Statistical data shows that Ho Chi Minh City’s exports in the first 10 months increased by only 4.9%, and imports by 5%, much lower than the national average (exports up 16%, imports up 18.8%).
According to Mr. Hoang, this is because the structure of Ho Chi Minh City’s exports differs from the national average. While the country saw strong growth in agricultural products and electronics, these are not the city’s strengths. Therefore, the city needs to develop a specialized topic to re-evaluate the market and export products, expand new markets, and diversify the product structure.
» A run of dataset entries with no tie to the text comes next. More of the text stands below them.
N 4.229 9.685 6.501
N 9.48 4.444 6.686
N 0.946 6.681 6.684
C 1.82 1.731 7.065
C 3.654 3.566 7.067
C 7.243 7.076 7.09
C 9.076 8.912 7.082
C 7.109 1.815 7.203
C 3.571 9.048 7.21
C 8.841 3.716 7.319
C 1.671 7.319 7.322
B 2.785 2.6 7.962
B 8.169 7.988 7.99
B 7.976 2.712 8.177
B 2.672 8.183 8.185
C 3.787 1.6 8.674
C 9.079 7.081 8.912
C 7.255 8.905 8.907
C 8.943 1.8 9.034
C 1.929 3.455 8.984
C 3.586 7.211 9.037
C 7.025 3.542 9.138
C 1.842 9.134 9.147
N 4.529 0.858 9.159
N 1.251 4.131 9.637
N 9.756 6.403 9.563
N 6.586 9.569 9.573
N 9.649 1.136 9.67
N 4.25 6.503 9.668
N 6.341 4.173 9.83
N 1.213 9.82 9.839
Cu 0.102 5.281 10.661
Cu 5.449 10.682 10.706

One interstitial Li atom (B8C32Cu8LiN32, charge +1), loosely relaxed in r2SCAN:
81
Lattice="10.7706 0 0 0 10.7706 0 0 0 10.7706" pbc="T T T"
Cu 5.399 5.382 0.002
Cu 10.757 5.386 0
Li 2.695 10.758 0.003
Cu 5.402 10.767 0.007
N 1.245 1.074 1.082
N 6.456 1.123 1.126
N 9.656 4.247 1.096
N 4.278 4.289 1.123
N 1.104 6.477 1.122
N 6.506 6.516 1.098
N 9.708 9.645 1.121
N 4.155 9.679 1.083
C 1.839 1.783 1.788
C 7.137 1.784 1.788
C 3.61 3.632 1.804
C 8.983 3.583 1.764
C 1.768 7.134 1.807
C 7.178 7.184 1.765
C 3.55 8.978 1.788
C 9.025 8.986 1.782
B 2.708 2.728 2.731
B 8.067 2.691 2.691
B 2.664 8.049 2.731
B 8.09 8.085 2.688
C 3.613 1.806 3.639
C 8.98 1.766 3.588
C 1.76 3.617 3.615
C 7.164 3.605 3.606
C 3.613 7.157 3.612
C 8.989 7.171 3.606
C 1.763 8.966 3.644
C 7.177 9.008 3.586
N 4.281 1.124 4.296
N 9.653 1.1 4.254
N 1.084 4.282 4.279
N 6.501 4.276 4.277
N 4.292 6.493 4.273
N 9.652 6.5 4.278
N 1.099 9.65 4.302
N 6.505 9.677 4.251
Cu 5.401 0.002 5.383
Cu 10.758 0.009 5.392
Cu 5.403 5.39 5.386
Cu 10.752 5.388 5.388
N 1.111 1.132 6.477
N 6.505 1.096 6.516
N 4.299 4.277 6.495
N 9.654 4.273 6.497
N 1.095 6.489 6.495
N 6.508 6.503 6.495
N 4.288 9.643 6.473
N 9.655 9.677 6.519
C 1.778 1.813 7.135
C 3.623 8.959 7.13
C 7.177 1.763 7.183
C 3.623 3.613 7.16
C 8.991 3.602 7.168
C 1.775 7.152 7.157
C 7.171 7.174 7.167
C 8.983 9.007 7.182
B 2.716 8.046 8.044
B 2.678 2.729 8.052
B 8.089 2.687 8.083
B 8.069 8.088 8.085
C 3.553 1.779 8.984
C 9.025 1.784 8.985
C 1.772 3.642 8.968
C 7.175 3.582 9.009
C 3.62 7.133 8.961
C 8.981 7.182 9.002
C 1.837 8.981 8.988
C 7.129 8.989 8.985
N 9.708 1.122 9.644
N 1.105 4.299 9.65
N 4.284 6.476 9.646
N 6.448 9.651 9.645
N 4.145 1.07 9.691
N 6.502 4.247 9.677
N 9.654 6.515 9.669
N 1.235 9.685 9.692
Cu 10.759 -0.001 10.769

One interstitial Li atom (B8C32Cu8LiN32, charge -1), loosely relaxed in r2SCAN:
81
Lattice="10.7706 0 0 0 10.7706 0 0 0 10.7706" pbc="T T T"
Cu 10.636 10.62 0.102
N 6.628 1.134 0.971
N 0.891 1.166 1.028
N 4.196 4.236 0.953
N 4.342 9.675 1.035
N 9.656 4.373 1.086
N 1.137 6.611 1.07
N 6.487 6.408 1.18
N 9.568 9.546 1.233
Li 4.232 2.167 1.443
C 3.14 3.963 1.429
C 1.354 2.151 1.466
C 7.292 1.778 1.669
C 9.028 3.66 1.747
C 1.829 7.254 1.74
C 3.683 9.019 1.723
C 7.141 7.046 1.891
C 8.925 8.868 1.918
B 1.974 3.355 2.086
B 8.156 2.69 2.635
B 2.766 8.133 2.662
B 8.048 7.93 2.826
C 4.418 1.377 3.264
C 1.53 3.835 3.429
C 9.067 1.778 3.548
C 3.679 7.193 3.546
C 7.224 3.572 3.558
C 1.88 9.04 3.606
C 8.986 7.015 3.697
C 7.172 8.794 3.808
N 9.718 1.113 4.237
N 6.56 4.244 4.227
N 4.341 6.503 4.2
N 4.545 0.855 4.3
N 1.2 9.685 4.286
N 9.653 6.376 4.395
N 1.13 4.24 4.452
N 6.553 9.412 4.568
Cu 5.433 5.366 5.307
Cu 0.065 0.024 5.367
Cu 10.749 5.31 5.549
Cu 5.436 10.559 5.617
N 4.317 4.287 6.446
N 6.541 6.47 6.444
N 1.161 1.122 6.503
N 9.708 9.663 6.455
N 9.648 4.194 6.607
N 1.022 6.446 6.646
N 6.507 0.935 6.672
N 4.243 9.565 6.674
C 3.627 3.647 7.12
C 7.194 7.16 7.107
C 9.015 9.002 7.106
C 1.819 1.816 7.155
C 7.152 1.679 7.28
C 8.99 3.499 7.257
C 1.702 7.105 7.311
C 3.516 8.93 7.313
B 8.086 8.099 8.012
B 2.7 2.771 8.052
B 8.073 2.599 8.153
B 2.613 8.014 8.209
C 1.774 3.713 8.919
C 7.142 9.024 8.877
C 8.945 1.637 9.037
C 3.597 1.882 9.018
C 7.189 3.543 9.042
C 8.986 7.217 8.966
C 3.587 7.118 9.057
C 1.703 8.89 9.141
N 6.467 9.703 9.527
N 1.106 4.388 9.582
N 4.359 6.491 9.649
N 9.547 0.876 9.668
N 4.264 1.24 9.717
N 6.541 4.256 9.684
N 9.654 6.573 9.659
N 1.012 9.536 9.808
Cu 5.433 0.033 10.688
Cu 5.433 5.368 10.762
Cu 0.031 5.467 10.76

One interstitial Li atom (B8C32Cu8LiN32, charge -3), loosely relaxed in r2SCAN:
81
Lattice="10.7706 0 0 0 10.7706 0 0 0 10.7706" pbc="T T T"
Cu 5.34 0.052 0.175
Li 2.506 2.655 0.197
Cu 10.746 5.419 0.191
N 4.2 4.179 0.765
N 1.131 1.151 0.88
N 6.416 6.49 0.919
N 9.601 9.684 0.878
N 6.556 1.104 1.213
N 1.099 6.57 1.232
N 9.638 4.315 1.296
N 4.307 9.668 1.314
C 8.911 9.026 1.539
C 7.078 7.188 1.567
C 3.843 3.824 1.841
C 7.201 1.778 1.9
C 1.791 7.207 1.907
C 9.029 3.58 1.95
C 3.592 9.042 1.976
C 1.147 1.239 2.059
B 8.006 8.11 2.449
B 8.099 2.67 2.837
B 2.676 8.11 2.852
B 3.321 3.314 3.118
C 8.925 7.204 3.352
C 7.127 9 3.405
C 3.929 2.1 3.735
C 7.198 3.63 3.702
C 2.122 3.963 3.72
C 3.607 7.208 3.748
C 8.942 1.735 3.78
C 1.71 8.954 3.763
N 9.584 6.559 4.053
N 4.41 1.145 4.216
N 1.177 4.481 4.178
N 6.507 9.629 4.155
N 6.561 4.371 4.324
N 4.315 6.557 4.394
N 0.957 9.534 4.423
N 9.533 1.018 4.47
Cu 10.668 5.471 5.186
Cu 5.418 10.712 5.308
Cu 5.407 5.41 5.469
Cu 10.672 10.689 5.545
N 9.556 4.35 6.255
N 0.928 6.622 6.344
N 4.312 9.577 6.368
N 6.573 0.976 6.462
N 1.121 0.961 6.585
N 4.4 4.228 6.587
N 6.512 6.508 6.596
N 9.579 9.586 6.672
C 8.958 3.639 6.945
C 1.69 7.19 7.003
C 3.601 8.928 7.011
C 2.077 1.451 7.055
C 7.209 1.737 7.06
C 3.915 3.275 7.071
C 7.123 7.15 7.342
C 8.918 8.95 7.38
B 3.285 2.068 7.679
B 8.117 2.714 7.899
B 2.666 8.03 7.906
B 7.992 8.057 8.292
C 9.053 1.825 8.797
C 7.221 3.621 8.825
C 3.579 7.103 8.789
C 1.79 8.943 8.843
C 1.132 4.184 8.909
C 3.739 1.593 8.993
C 7.055 8.999 9.149
C 8.907 7.141 9.198
N 9.676 1.1 9.45
N 4.299 6.476 9.443
N 6.571 4.299 9.501
N 1.1 9.595 9.505
N 9.615 6.462 9.817
N 6.371 9.716 9.755
N 4.061 1.253 10.088
N 1.222 4.083 10.086
Cu 10.76 10.747 10.535
Cu 5.374 5.352 10.552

Regarding public investment, the disbursement progress remains low. To achieve 100% of the assigned target, public investment disbursement in Ho Chi Minh City must reach an average monthly increase of 24% in the last two months. This is considered highly challenging. The city needs specific solutions for each project, closely monitoring implementation progress.
The manufacturing sector, despite recording a positive signal with a 10.1% increase, 3.6 percentage points higher than the overall industry growth, still faces pressure from two centrally regulated sectors: electricity production decreased by 32.2%, reducing the industrial production index by 1.5 percentage points, and crude oil extraction decreased by 3.7%, further reducing it by 1.8 percentage points. These two sectors are expected to significantly impact the city’s industrial growth and GRDP in the final months of the year.
To achieve the 8.5% GRDP growth target for the year, Mr. Nguyen Khac Hoang, Head of Ho Chi Minh City Statistics, believes that consumption remains the most important pillar in the current period. Therefore, solutions should focus on vigorously implementing year-end promotion programs, expanding the scale across new economic spaces, covering both urban and suburban areas. Encouraging businesses to promote e-commerce and multi-channel sales will stimulate total demand and faster goods circulation. This will maintain the cycle of “consumption-production-income-consumption again.”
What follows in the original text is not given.